The benefits of illegal proposals

James E. Clapp jeclapp at WANS.NET
Mon Feb 28 17:52:54 UTC 2000

[Response written contemporaneously; problems with my e-mail system kept
me from sending it out till now.]

Mike Salovesh wrote:
> . . . if the choice were between the kind of teaching I
> got in 4th, 5th, and 6th grades and the total absence of public school
> teaching of
> comparative religion, I know my answer.  Teaching religion is not
> something I would willingly hand over to intolerant zealots . . .

Or even just ordinary religious folk, who may try to be more tolerant but
may nevertheless have very limited knowledge and perspective.

Indeed, it's hard to say which aspect of the teaching of comparative
religion by the average public school teacher in the United States would
be worse: the teaching of religious views other than the teacher's own,
or the teaching of the teacher's own religion.  I'm afraid they would be
equally distorted and uninformed.

Nor can we expect any textbook that could be approved by state and local
officials in Kansas or Texas or anywhere else to be any better.

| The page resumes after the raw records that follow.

With HSEsol, we obtain for the (111) surface plane of EuPd3 [Pm-3m, no. 221] (4.7-Å-thick slab) a computed band gap E_g of 0.00 eV.
With vdW-DF-cx, we obtain for the (010) surface of TaIr5 [Cmmm] (5.8 Å film) a computed band gap E_g of 0.00 eV.
Calculations on Li2AgScBi2 [Cm, no. 8] with PET-MAD-S 1.6 (machine-learned potential) yield a cell volume per atom of 21.8 A^3/atom.
Calculations on MoN [P6_3/mmc, no. 194] with MS-PBEl yield a near-Fermi-level density of states (DOS, window half-width ≈ 0.4 eV) of 0.384 states/eV per atom.
Calculations on a (010) film of IrCo (about 8 Å thick ({0001} on the underlying hexagonal axes), with Ru for the outermost Co) with HSE06 hybrid DFT (remark: doubtful) yield a workfunction of 5.16 eV.
With r2SCAN meta-GGA, we obtain for Cd substituting for Sb in TiPd5Sb [P4/mmm] (1 in 4) a substitution energy E_sub of -0.10 eV.
With DFT (PBEsol), we obtain for Hf2NbMn3 [P4/mmm, no. 123] a cell volume per atom of 14.8 A^3/atom.
Calculations on Mo4S5Te3 [Pm, no. 6] with evGW0@r²SCAN yield a computed maximum gap around the Fermi energy of 1.052 eV and a computed HOMO-LUMO energy gap ΔE_HL of 1.052 eV.
Calculations on the (010) surface plane of WPt2Ge3 [Pmc2_1, no. 26] (9.3-Å-thick slab) with HSE12s yield a workfunction of 4.65 eV.
With r2SCAN meta-GGA, we obtain for neutral Ge_Si (site 1 of 3) in GeSi3C [R-3m, no. 166] (40-atom supercell) a near-Fermi-level density of states (DOS, window half-width ≈ 0.4 eV) of 0.054 states/eV per atom.
Calculations on Ag7Cu [Cmmm, no. 65] with r2SCAN meta-GGA yield a near-Fermi-level density of states (DOS, window half-width ≈ 0.4 eV) of 0.253 states/eV per atom.
With DFT (PBEsol), we obtain for the (001) surface of TmS [Fm-3m] (5.5 Å film) a workfunction of 2.43 eV.
With HSE06 hybrid DFT, we obtain for CaO2 [Pa-3, no. 205] a cell volume per atom of 13.3 A^3/atom.
Calculations on Na_Nb (site 1 of 3) in 4Ha-NbSe2 (1/16 substitution) with rVV10 (remark: doubtful: the cells may differ in a second way, such as a distortion that only some of them made, so their differences needn't come from the stated change) yield a substitution energy E_sub of 2.43 eV.
With HSE06 hybrid DFT, we obtain for P_O (site 4 of 5) in LiHFeAsO5 [P-1, no. 2] (1/20 substitution) (remark: not the ground state) a computed maximum gap around the Fermi energy of 1.584 eV, a computed HOMO-LUMO energy gap ΔE_HL of 1.584 eV, a total magnetization of the cell of 19 Bohr magnetons and a highest spin magnetic moment among all atomic sites of 4.291 Bohr magnetons.
With HSE06 hybrid DFT, we obtain for Ca_W (12-fold site) in W [Pm-3n, no. 223] (1/32 substitution) a substitution energy E_sub of 5.69 eV.
With r2SCAN meta-GGA, we obtain for Y3Au2Zn [P4/mmm] a near-Fermi-level density of states (DOS, window half-width ≈ 0.2 eV) of 0.578 states/eV per atom.
Calculations on Ru_Li in LiLa2FeO6 [R-3, no. 148] (1/4 substitution) with r²SCAN+rVV10 (remark: not the ground state) yield a total magnetization of the cell of 17 Bohr magnetons and a highest spin magnetic moment among all atomic sites of 3.184 Bohr magnetons.
With HSE06 hybrid DFT, we obtain for BaCa7Pb16 [Pm, no. 6] a computed band gap E_g of 0.00 eV.
With DFT-LDA, we obtain for the (10-11) surface of Mg4YCu2 [R-3m] (8.1 Å film) a computed band gap E_g of 0.00 eV.
Calculations on a neutral In vacancy in famatinite-type InGa3P4 [I-42m] (32-atom cell) with DD-RSH-CAM (remark: doubtful: the moment doesn't fit the electron count, so bands are partly filled on this k-mesh) yield a computed maximum gap around the Fermi energy of 1.180 eV, a computed HOMO-LUMO energy gap ΔE_HL of 0.000 eV, a total magnetization of the cell of 0.750 Bohr magnetons and a highest spin magnetic moment among all atomic sites of 0.089 Bohr magnetons.
With EAM (force field), we obtain for Pt2Pd2Ni5 [C2/m] a Voigt–Reuss–Hill shear modulus of 53.53 GPa, a VRH Young's modulus of 146.8 GPa, a Poisson's ratio (Voigt–Reuss–Hill average) of 0.372, a longitudinal acoustic velocity (polycrystalline average) of 4.455 km/s, a S-wave velocity of the polycrystalline material of 2.013 km/s and a θ_D^el of 291.0 K.
With r²SCAN+D3(BJ), we obtain for Ta_Zr (site 3 of 3) in HfZr3S6Se2 [P2/m, no. 10] (1/6 substitution) (remark: doubtful: the moment doesn't fit the electron count, so bands are partly filled on this k-mesh) a total magnetization of the cell of 0.557 Bohr magnetons and a highest spin magnetic moment among all atomic sites of 0.246 Bohr magnetons.
With HSE06 hybrid DFT, we obtain for Zn_Al (next to 3 P and 1 Sb) in Ga3AlP3Sb [P3m1, no. 156] (1/6 substitution) a computed maximum gap around the Fermi energy of 0.347 eV and a computed HOMO-LUMO energy gap ΔE_HL of 0.000 eV.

DFT results

With r²SCAN, we obtain for Sr2Mg2SiGe (Pmc21) (on the lattice of Ba2Mg2SiGe) a threshold energy for strong absorption (10 per micrometer) of 1.368 eV, a R(589 nm) of 54.32 %, an optical constant n at 589 nm of 4.829, an imaginary refractive index (589 nm) of 2.883, an optical constant n at 193 nm of 0.700 and an imaginary refractive index (193 nm) of 1.646.
With r2SCAN+D3(BJ), we obtain for BaLa$_2$Nb$_2$O$_9$ (I4/mmm, tetragonal) a threshold energy for strong absorption (10 per micrometer) of 3.518 eV, a R(589 nm) of 16.66 %, an optical constant n at 589 nm of 2.380, an imaginary refractive index (589 nm) of 0.001, an optical constant n at 193 nm of 1.844 and an imaginary refractive index (193 nm) of 0.949.
With MS2, we obtain for Sr$_2$OTe (P4/nmm, tetragonal) a threshold energy for strong absorption (10 per micrometer) of 3.372 eV, a R(589 nm) of 17.27 %, an optical constant n at 589 nm of 2.422, an imaginary refractive index (589 nm) of 0.000, an optical constant n at 193 nm of 1.853 and an imaginary refractive index (193 nm) of 1.699.
With HSE, we obtain for SrB2PtO6 (R-3) a threshold energy for strong absorption (10 per micrometer) of 4.329 eV, a R(589 nm) of 11.41 %, an optical constant n at 589 nm of 2.020, an imaginary refractive index (589 nm) of 0.000, an optical constant n at 193 nm of 1.861 and an imaginary refractive index (193 nm) of 1.083.
Calculations on scheelite-type lutetium vanadate (+2% axial strain in the [110] direction) with HSE yield a threshold energy for strong absorption (10 per micrometer) of 4.576 eV, a R(589 nm) of 15.18 %, an optical constant n at 589 nm of 2.276, an imaginary refractive index (589 nm) of 0.000, an optical constant n at 193 nm of 2.263 and an imaginary refractive index (193 nm) of 1.069.
With r²SCAN, we obtain for Rb$_2$Ag$_2$ZrSe$_4$ (C222, orthorhombic) (under 2 GPa pressure) a threshold energy for strong absorption (10 per micrometer) of 2.857 eV, a R(589 nm) of 20.88 %, an optical constant n at 589 nm of 2.683, an imaginary refractive index (589 nm) of 0.000, an optical constant n at 193 nm of 1.860 and an imaginary refractive index (193 nm) of 1.106.
Calculations on Ti$_4$Co$_3$IrAs$_4$ (P$\bar{4}$3m, cubic) with HSE yield a threshold energy for strong absorption (10 per micrometer) of 2.717 eV, a R(589 nm) of 39.39 %, an optical constant n at 589 nm of 4.370, an optical constant n at 193 nm of 1.713 and an imaginary refractive index (193 nm) of 2.128.
With rev-vdW-DF2, we obtain for Al$_2$SeSCl$_2$ (Pm, monoclinic) (-2.4% axial strain in the [010] direction) a threshold energy for strong absorption (10 per micrometer) of 4.278 eV, a R(589 nm) of 14.58 %, an optical constant n at 589 nm of 2.235, an imaginary refractive index (589 nm) of 0.000, an optical constant n at 193 nm of 2.002 and an imaginary refractive index (193 nm) of 1.570.
With r²SCAN, we obtain for CaPO3 (R-3) a threshold energy for strong absorption (10 per micrometer) of 2.875 eV, a R(589 nm) of 18.89 %, an optical constant n at 589 nm of 2.537, an imaginary refractive index (589 nm) of 0.000, an optical constant n at 193 nm of 2.107 and an imaginary refractive index (193 nm) of 0.558.
Calculations on La$_2$PbI$_2$ (R$\bar{3}$m, rhombohedral) ((001) in-plane biaxial strain of +0.5%) with HSE06+D3 yield a threshold energy for strong absorption (10 per micrometer) of 1.109 eV, a R(589 nm) of 24.16 %, an optical constant n at 589 nm of 2.416, an imaginary refractive index (589 nm) of 1.036, an optical constant n at 193 nm of 1.700 and an imaginary refractive index (193 nm) of 1.901.
Calculations on Ga$_4$Al$_2$N$_5$P (Cm, monoclinic) with mTASK yield a threshold energy for strong absorption (10 per micrometer) of 4.257 eV, a R(589 nm) of 16.18 %, an optical constant n at 589 nm of 2.345, an imaginary refractive index (589 nm) of 0.003, an optical constant n at 193 nm of 2.821 and an imaginary refractive index (193 nm) of 0.990.
With HSE, we obtain for CsNaPo (P4/nmm, tetragonal) a threshold energy for strong absorption (10 per micrometer) of 3.230 eV, a R(589 nm) of 16.98 %, an optical constant n at 589 nm of 2.401, an imaginary refractive index (589 nm) of 0.010, an optical constant n at 193 nm of 1.145 and an imaginary refractive index (193 nm) of 1.384.
With GGA-PBEsol, we obtain for chalcopyrite AgAlSe2 (I-42d) (+0.5% uniaxial strain along [001]) a threshold energy for strong absorption (10 per micrometer) of 2.658 eV, a R(589 nm) of 26.23 %, an optical constant n at 589 nm of 3.082, an imaginary refractive index (589 nm) of 0.220, an optical constant n at 193 nm of 2.019 and an imaginary refractive index (193 nm) of 2.072. When unstrained AgAlSe2 (chalcopyrite, I-42d) is measured, the refractive index is 2.47.
Calculations on HfSn$_2$PtS$_8$ (P3m1, trigonal) ((0001) in-plane biaxial strain of +3.6%) with evGW0@PBEsol yield a threshold energy for strong absorption (10 per micrometer) of 2.406 eV, a R(589 nm) of 31.48 %, an optical constant n at 589 nm of 3.504, an imaginary refractive index (589 nm) of 0.411, an optical constant n at 193 nm of 2.459 and an imaginary refractive index (193 nm) of 1.845.
With mTASK, we obtain for CO2 (R-3m) (at 1.5 GPa) a threshold energy for strong absorption (10 per micrometer) of 10.16 eV, a R(589 nm) of 3.386 %, an optical constant n at 589 nm of 1.451, an imaginary refractive index (589 nm) of 0.000, an optical constant n at 193 nm of 1.561 and an imaginary refractive index (193 nm) of 0.000. In the lab, CO2 (solid, Pa-3) at ambient pressure shows a refractive index of 1.41 (at 589 nm).
With HSEsol, we obtain for Pb3ZnSe4 (P-43m) a threshold energy for strong absorption (10 per micrometer) of 2.054 eV, a R(589 nm) of 33.02 %, an optical constant n at 589 nm of 3.597, an imaginary refractive index (589 nm) of 0.593, an optical constant n at 193 nm of 1.107 and an imaginary refractive index (193 nm) of 1.749.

Moreover, the very name "comparative religion" tends to exclude views
that are nonreligious, antireligious, humanist, scientific, etc.--or
(perhaps more insultingly) classify them as another form of religion.
[For some reason I am reminded of an anecdote about Bertrand Russell that
I saw a few years ago in an article about him in Smithsonian magazine:
When he was sent to prison for his opposition to the the First World War,
the kindly but not overly educated warden went through a routine intake
interview; when he got to the question "Religion?" Russell answered,
"Agnostic."  The warden considered the implications of this for a moment,
and then replied:  "Well, there are many religions, but they all worship
the same God."]

And while I'm at it, a further thought on James Smith's remark to the
effect that one should learn about the Ten Commandments to be enlightened
about our culture:  Having learned a good deal about the Ten Commandments
now, I can see how monumentally irrelevant they have been for most of
western culture for at least a couple of millennia now.  The ones that
aren't truisms (murder and thievery are generally condemned in all
cultures) are just ignored.

No wonder the Sunday Times of London, in an article entitled "Holy Moses!
It's the Nine Commandments say vicars" (January 26, 1997), reported that
in a random survey of 200 [presumably reasonably enlightened] members of
the Anglican clergy, a "mere 34% of those asked could cite all Ten
Commandments."  Unfortunately, the article is so badly written that it is
impossible to tell with what degree of precision the vicars were called
upon to recite them.  Nevertheless, it is clear that Canon Peter
Goodridge of Truro Cathedral was speaking for many of his enlightened
brethren when (as quoted in the article) he said: "The Ten Commandments
are not terribly important for Christian living today. They do not answer
the real moral problems affecting modern society."